Japan's position that there is no territorial dispute over the Senkaku Islands remains unchanged, Foreign Minister Fumio Kishida said Tuesday.

Asked if the government's position remains unchanged that the sovereignty of the islet group in the East China Sea is not in question, despite Beijing's claims to the contrary, Kishida said at a news conference, "Certainly."

His response is expected to draw criticism from Beijing, just days after Japan and China simultaneously released a statement saying they recognize different views concerning the situation surrounding the Senkakus, called Diaoyu in China, and that they will try to improve soured relations.

There has been a growing view in China that Japan made a major concession on the issue of the islets, seen as strategically important in terms of maritime navigation and natural resources, with the aim of repairing bilateral ties.
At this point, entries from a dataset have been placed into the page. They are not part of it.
First-principles data

TaW2Se4Te2 in P3m1, No. 156 was studied in DFT-LDA (remark: doubtful: it includes the strain energy of another functional's geometry), where its formation energy per atom equals -0.44 eV/atom.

Crystal  Method  Remark  Result
InGaAs2(100) [zincblende (110)]/GaSb(110) junction  HSE06  not checked against measurements  valence offset (film less substrate) -0.59 eV; conduction offset (film less substrate) -0.66 eV
TiB2 on InAlAs2(001)  r2SCAN with HSE06 band edges  this method failed a lab check: a barrier's change between two contacts on one III–V crystal; this method failed a lab check: a barrier's change between two nitrides or other such compounds on Si or Ge  electron barrier 0.50 eV; hole barrier 0.86 eV
interface between Ni(001) and V2O5(001)  r2SCAN+rVV10  -  spacing 1.37 Å
film of MgTe2(100) on SrO2(001)  r2SCAN+rVV10  -  work of separation 0.32 J/m²; shortest distance across 3.15 Å; interface dipole 0.34 eV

Also at the news conference, Kishida cited China's declaration in November 2013 of an air defense identification zone over the East China Sea as one of the different views between the two countries, saying, "Tensions remain over issues like that."

"There is also the issue of drilling undersea resources," he added in an indirect reference to China's development of a gas field in the East China Sea.

Meeting last Saturday, Kishida and his Chinese counterpart, Wang Yi, agreed in Beijing to boost bilateral cooperation by working toward the early resumption of "various" high-level talks.

Two days later, Prime Minister Shinzo Abe and President Xi Jinping held their first meeting ever, in a much-heralded summit before the opening of the Asia-Pacific Economic Cooperation forum.